David Elliott
Flix Nosh is a personal movie menu, fresh
each Friday.
NOTE: I was a little glib in my treatment of Michael Moore's glib comparison of Hitler and Trump in my Sept. 28 review of Fahrenheit 11/9. For an in-depth comparison, read Christopher R. Browning's essay "The Suffocation of Democracy" in the Oct. 25 issue of the New York Review of Books.

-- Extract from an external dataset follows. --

["Ga", 0.4636, 0.3789, 0.7306], ["O", 0.3523, 0.6693, 0.9639], ["O", 0.8241, 0.1595, 0.9653], ["O", 0.3078, 0.1586, 0.9635], ["O", 0.5251, 0.847, 0.9157], ["O", 0.6709, 0.3372, 0.9638], ["Ga", 0.967, 0.5484, 0.7967], ["Ga", 0.6591, 0.0307, 0.6555], ["O", 0.6689, 0.683, 0.9151], ["La", 0.6348, 0.4644, 0.6677], ["O", 0.0852, 0.0923, 0.7226], ["O", 0.3399, 0.1617, 0.6351], ["O", 0.8298, 0.6653, 0.6333], ["O", 0.5818, 0.5687, 0.7416], ["O", 0.5527, 0.3776, 0.912], ["Ga", 0.4097, 0.4093, 0.8976], ["O", 0.8766, 0.5303, 0.761], ["Ga", 0.8013, 0.8612, 0.6603], ["O", 0.3919, 0.7777, 0.8456], ["Ga", 0.255, 0.5492, 0.7769], ["O", 0.992, 0.9759, 0.9653], ["O", 0.2934, 0.1751, 0.8197], ["Ga", 0.5085, 0.6761, 0.9377], ["O", 0.2423, 0.9393, 0.7562], ["La", 0.0484, 0.0503, 0.8315], ["O", 0.5023, 0.0056, 0.965], ["O", 0.5723, 0.2868, 0.7279], ["Ga", 0.0538, 0.7994, 0.8773], ["Ga", 0.8925, 0.2466, 0.8307], ["O", 0.4908, 0.9772, 0.6316], ["O", 0.075, 0.8863, 0.9127], ["Ga", 0.8279, 0.3272, 0.9434], ["La", 0.5494, 0.7674, 0.7245], ["O", 0.8082, 0.2752, 0.8653], ["O", 0.3344, 0.2648, 0.7599], ["O", 0.0193, 0.515, 0.6327], ["O", 0.8408, 0.0878, 0.8074], ["La", 0.9859, 0.46, 0.7237], ["O", 0.8366, 0.4846, 0.9194], ["O", 0.8653, 0.4681, 0.6807], ["O", 0.6919, 0.1562, 0.9199], ["O", 0.0549, 0.6224, 0.8787], ["La", 0.1023, 0.1721, 0.931], ["La", 0.022, 0.7289, 0.6693], ["O", 0.0602, 0.2748, 0.8476], ["O", 0.9785, 0.9839, 0.6378], ["O", 0.0118, 0.3088, 0.6869], ["O", 0.7336, 0.4855, 0.857], ["La", 0.4352, 0.1266, 0.9261], ["Ga", 0.6485, 0.9938, 0.9442], ["O", 0.9844, 0.3311, 0.9156], ["O", 0.6731, 0.3368, 0.6324], ["O", 0.5039, 0.5061, 0.6337]]}, "definitions": "The barrier for holes is the channel's valence edge less the insulator's, and that for electrons is the insulator's conduction edge less the channel's. By our own rule, the glass's valence edge passes over one filled level for every 20 anions, which in oxides usually puts it 0.2 to 0.7 eV under the highest, and with nitrogen can put it further. Its conduction edge passes over up to as many empty levels that are spread over fewer than ten atoms.", "run_times": ["r²SCAN and HSE06 on the channel's crystal (8 atoms): 8 s on 16 vCPUs (Intel Xeon).", "melt, quench and vibrations of the glass with PET-MAD, 6 runs (105 atoms): 949 to 1,960 s each on 4 vCPUs (AMD EPYC, Intel Xeon).", "r²SCAN relaxation of the glass in the DFT code, 6 runs (105 atoms): 133 to 322 s each on 16 vCPUs (AMD EPYC).", "levels of the glass in the DFT code, once with HSE06 and twice with dielectric-dependent PBE0, 6 runs (105 atoms): 443 to 688 s each on 16 vCPUs (AMD EPYC, Intel Xeon).", "melt and quench of the insulator on the channel with PET-MAD, 10 runs (280 atoms): 864 to 2,661 s each on 16 vCPUs (AMD EPYC, Intel Xeon).", "r²SCAN relaxation of the stack in the DFT code, 10 runs (376 atoms): 173 to 838 s each on 16 vCPUs (Intel Xeon)."]}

APPETIZER: Reviews of First
Man and Colette.
First Man
The human factor barely factors in Stanley Kubrick’s 2001: A Space Odyssey. Its most famous
voice is a computer. In First Man, which
builds to the July 20, 1969 lunar landing (15 months after 2001’s premiere), much of the talk is techie but the movie is
consistently human. The best element of this work from director Damien Chazelle
(La La Land, Whiplash), scripted by
Josh Singer from James R. Hansen’s book, is its thoughtful balance. The space
training and brave piloting of the first moon-walker, Neil Armstrong (Ryan Gosling), interlace with family
scenes. Much of the emotive vitality comes from Neil’s wife Janet, played by
the slight but substantial, and moving, Claire Foy.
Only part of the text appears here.